• by Gordon Franz (continued)

    Greetings to Amplias – 16:8
    This name was derived from the Latin name Ampliatus, a name which was common in the Roman imperial household.  The name has been found at least eighty times on inscriptions in Rome.  This cognomen was used by one of the branches of the gens Aurelia.  One interesting inscription from this family was found in the Catacomb of Domitilla on the Via Ardeatina where the Jews and Christians from this family were buried.  This inscription bears the name AMPLIAT and dates to the end of the 1st century AD.  Is this the same person mentioned by Paul in this chapter?  We have no way of knowing.

    The normal burial practice in Rome was cremation.  However, because of their concept of the resurrection of the body, the Jews and Christians buried their dead in catacombs.

    Paul described Amplias as “my beloved in the Lord.”  Paul apparently worked with Amplias somewhere in the East.  Where?  We are not told.  His name indicates that he was a slave or a freedman and most likely of Jewish heritage.  We are not told what brought him to Rome.
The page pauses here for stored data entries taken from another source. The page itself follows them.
Formula	Symmetry	Case	Method	Remark	Result
Hg2Ga3AlIn2	Immm	-	HSE	-	D(E) averaged from about 0.2 eV below to about 0.2 eV above EF 0.341 states/eV per atom
PtCoO2	R-3m	+3.38% shear strain between [1-100] and [0001]	HISS	-	D(E) averaged from about 0.2 eV below to about 0.2 eV above EF 0.053 states/eV per atom; E_strain 3.480 meV per atom; shear stress 3.276 GPa
dimanganese boride (Mn2B)	I4/mcm, No. 140	-	WC	-	D(E) averaged from about 0.2 eV below to about 0.2 eV above EF 0.818 states/eV per atom
Ti3Sn	P63/mmc	on the lattice of Hf3Sn	GGA-PBEsol	-	D(E) averaged from about 0.2 eV below to about 0.2 eV above EF 1.443 states/eV per atom
NbMnS4	P2/m, No. 10	-	LDA	doubtful: it relaxed to a cell whose proportions differ from the given one's by over 8%	D(E) averaged from about 0.2 eV below to about 0.2 eV above EF 0.483 states/eV per atom; spin polarisation in the vicinity of the Fermi level -32.15 %; largest single-site spin moment (m_max) 1.757 μ_B
AlB2-type tantalum diboride	-	-	LDA	-	D(E) averaged from about 0.2 eV below to about 0.2 eV above EF 0.314 states/eV per atom; mean Fermi velocity ⟨vF⟩ 9.181 10⁵ m/s
ordered LaGe0.25Si0.75	Pmm2, No. 25	+1.5% biaxial strain in the (001) plane, other dimensions held	HSE	-	D(E) averaged from about 0.2 eV below to about 0.2 eV above EF 0.665 states/eV per atom; E_strain 6.305 meV per atom; avg. in-plane stress (+ = tension) 2.574 GPa
SnAlTi4C2	P-6m2, No. 187	-	r²SCAN	-	D(E) averaged from about 0.2 eV below to about 0.2 eV above EF 0.339 states/eV per atom
beta-manganese monoboride	-	-	AM05	-	D(E) averaged from about 0.2 eV below to about 0.2 eV above EF 0.611 states/eV per atom; spin polarisation in the vicinity of the Fermi level 32.09 %; largest single-site spin moment (m_max) 1.782 μ_B
RhCoCl6	R-3, No. 148	-	r²SCAN	-	D(E) averaged from about 0.2 eV below to about 0.2 eV above EF 0.613 states/eV per atom; spin polarisation in the vicinity of the Fermi level -61.94 %; largest single-site spin moment (m_max) 2.629 μ_B
MoSn2Se2Te4	P3m1, No. 156	-	LDA	-	D(E) averaged from about 0.2 eV below to about 0.2 eV above EF 0.486 states/eV per atom
Al5Ir2Nb	I4/mmm, No. 139	-	revTPSS	-	D(E) averaged from about 0.2 eV below to about 0.2 eV above EF 0.126 states/eV per atom
NiPtIrSi3	Pmm2, No. 25	on the lattice of CoPtNiSi3	GGA-PBEsol	-	D(E) averaged from about 0.2 eV below to about 0.2 eV above EF 0.462 states/eV per atom
Sn2PdY	P4/nmm, No. 129	-	optPBE-vdW	-	D(E) averaged from about 0.2 eV below to about 0.2 eV above EF 0.525 states/eV per atom
Ti4WN5	I4/mmm	-	SCAN+rVV10	-	D(E) averaged from about 0.2 eV below to about 0.2 eV above EF 0.437 states/eV per atom
Zn4Co3Fe	P4/mmm, No. 123	-3% biaxial strain in the (001) plane	r²SCAN	doubtful: the run may have ended in a false, metastable or unconverged electronic or spin state	D(E) averaged from about 0.2 eV below to about 0.2 eV above EF 0.711 states/eV per atom; spin polarisation in the vicinity of the Fermi level -59.16 %; largest single-site spin moment (m_max) 2.687 μ_B; E_strain 23.18 meV per atom; avg. in-plane stress (+ = tension) 2.224 GPa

    Greetings to Urbanus – 16:9a
    The Latin name Urbanus means “belonging to the urbs, or city.”  This seems to indicate that he was born and raised in Rome, thus a city slicker.  Yet, Paul identified him as “our fellow worker in Christ.”  How we are to understand the word “our” is a matter of debate.  Some have taken the word in a figurative sense and suggested that Paul was already identifying with the believers in Rome and that Urbanus served the Lord in Rome while Paul served the Lord elsewhere.  On the other hand, Urbanus could have labored for the Lord with Paul in the East in one of the Roman colonies, perhaps Corinth or Philippi.  In this case, Urbanus would have been a Roman official, sent to one of the colonies as an administrator, and came to faith in the Lord Jesus and began working with Paul while in the city that he had been posted to.  When he finished his “tour of duty” he returned to Rome.  Now he was laboring among the believers in that city.

    Greetings to Stachys – 16:9b

    Stachys was another individual that Paul knew from his ministry in the Eastern Roman Empire because he identifies him as “my beloved.”  His name means “ears (of grain).”  Today his nickname might be Wheaties!

    Most likely he immigrated to Rome for one reason or another.  As Peter Lampe points out: “This … is confirmed by the inscriptions of the city of Rome; that only thirteen epigraphical matches of ‘Stachys’ exist shows that the Romans seldom used the name.  Stachys was probably a gentile Christian.  It has been proposed that Stachys was a (freed) slave, but the inscriptions do not reveal a significant occurrence of the name for slaves; only three out of eleven possible 1st century “Stachys” inscriptions refer to slaves of freedmen” (1992k: 6: 183).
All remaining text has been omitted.